* WHAT THE TASK REQUIRES: For this exercise, reproduce the entries below exactly, but only from the line containing "Calculations on PbSn" through the line containing "Calculations on GaAl2", both included.

Stored items:

Calculated properties

Calculations on PbSn [R-3m, #166] (input structure in space group R3m) with PW91 (remark: doubtful) yield a density of states within about 0.2 eV of the Fermi level of 0.532 states/eV per atom and a mean Fermi velocity of 14.92 10⁵ m/s.

With PBE+D3(BJ), we obtain for TaAsI [P-6m2, #187] a density of states within about 0.2 eV of the Fermi level of 0.521 states/eV per atom.

With DFT-PBE, we obtain for SmLa [R-3m, #166] a density of states within about 0.2 eV of the Fermi level of 4.414 states/eV per atom, a spin polarisation near the Fermi level of 64.89 % and a largest spin moment on one atom of 5.632 μB.

Calculations on GaAl2 [I4/mmm, #139] with DFT-PBEsol yield a density of states within about 0.2 eV of the Fermi level of 0.403 states/eV per atom.

With DFT-PBE, we obtain for MnP-type NiSi [Pnma] (remark: doubtful: the k-mesh, or the interpolation on it, may be too coarse) a density of states within about 0.2 eV of the Fermi level of 0.268 states/eV per atom.

With DFT-PBE, we obtain for Co2PtSi6 [P-3m1] a density of states within about 0.2 eV of the Fermi level of 0.241 states/eV per atom.

Calculations on K2NiF4-type Sr2RuO4 (+2% [100] uniaxial strain) with DFT-PBE yield a density of states within about 0.2 eV of the Fermi level of 0.506 states/eV per atom, a spin polarisation near the Fermi level of 7.97 %, a largest spin moment on one atom of 0.284 μB, an energy relative to the unstrained cell of 2.606 meV/atom and a uniaxial stress, positive in tension of 2.888 GPa.

Calculations on Ag3In4Sn [Pm] with DFT-PBE yield a density of states within about 0.2 eV of the Fermi level of 0.395 states/eV per atom.

Calculations on Zr2TiS6 [P-3m1, #164] with DFT-PBE yield a density of states within about 0.2 eV of the Fermi level of 0.348 states/eV per atom.

Calculations on InAuN2 [R-3m, #166] with DFT (r2SCAN) yield a density of states within about 0.2 eV of the Fermi level of 0.567 states/eV per atom and a mean Fermi velocity of 5.106 10⁵ m/s.

Calculations on CoCuAl5 [Cm, #8] (-1% biaxial strain parallel to (010)) with DFT-PBEsol yield a density of states within about 0.2 eV of the Fermi level of 0.431 states/eV per atom, an energy relative to the unstrained cell of 1.220 meV/atom and a mean in-plane stress, positive in tension of -1.336 GPa.

With DFT-PBEsol, we obtain for PdCoOS [R3m, #160] (-1.2% [0001] uniaxial strain) (remark: doubtful) a density of states within about 0.2 eV of the Fermi level of 0.365 states/eV per atom.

Computed values

Crystal	Symmetry	Theory	Electric field gradient (EFG) V_zz at lanthanum nuclei [×10²¹ V/m²]	Asymmetry parameter of the electric field gradient at La	abs(C_Q) for La [MHz]	Highest La NQR frequency [MHz]
In₃Ni₄La₂	Cmce	r2SCAN meta-GGA	-8.62	0.54	42.9	8.93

Computed values

In the lab, unstrained ZnS (16-layer polytype, P63mc) shows a volume of 19.78 Å³/atom (diffraction).
Task: estimate the Stillinger-Weber (force field) result for ZnS (P6₃mc) (-0.5% strain applied along the [1-100] axis).
Answer: V/N 19.7 A^3/atom

Task: estimate the r²SCAN result for MgCN₂ (R-3m) (at 16 GPa).
Answer: V/N 9.5 A^3/atom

* OUTPUT FOR THIS EXERCISE:
Calculations on PbSn [R-3m, #166] (input structure in space group R3m) with PW91 (remark: doubtful) yield a density of states within about 0.2 eV of the Fermi level of 0.532 states/eV per atom and a mean Fermi velocity of 14.92 10⁵ m/s.

With PBE+D3(BJ), we obtain for TaAsI [P-6m2, #187] a density of states within about 0.2 eV of the Fermi level of 0.521 states/eV per atom.

With DFT-PBE, we obtain for SmLa [R-3m, #166] a density of states within about 0.2 eV of the Fermi level of 4.414 states/eV per atom, a spin polarisation near the Fermi level of 64.89 % and a largest spin moment on one atom of 5.632 μB.

Calculations on GaAl2 [I4/mmm, #139] with DFT-PBEsol yield a density of states within about 0.2 eV of the Fermi level of 0.403 states/eV per atom.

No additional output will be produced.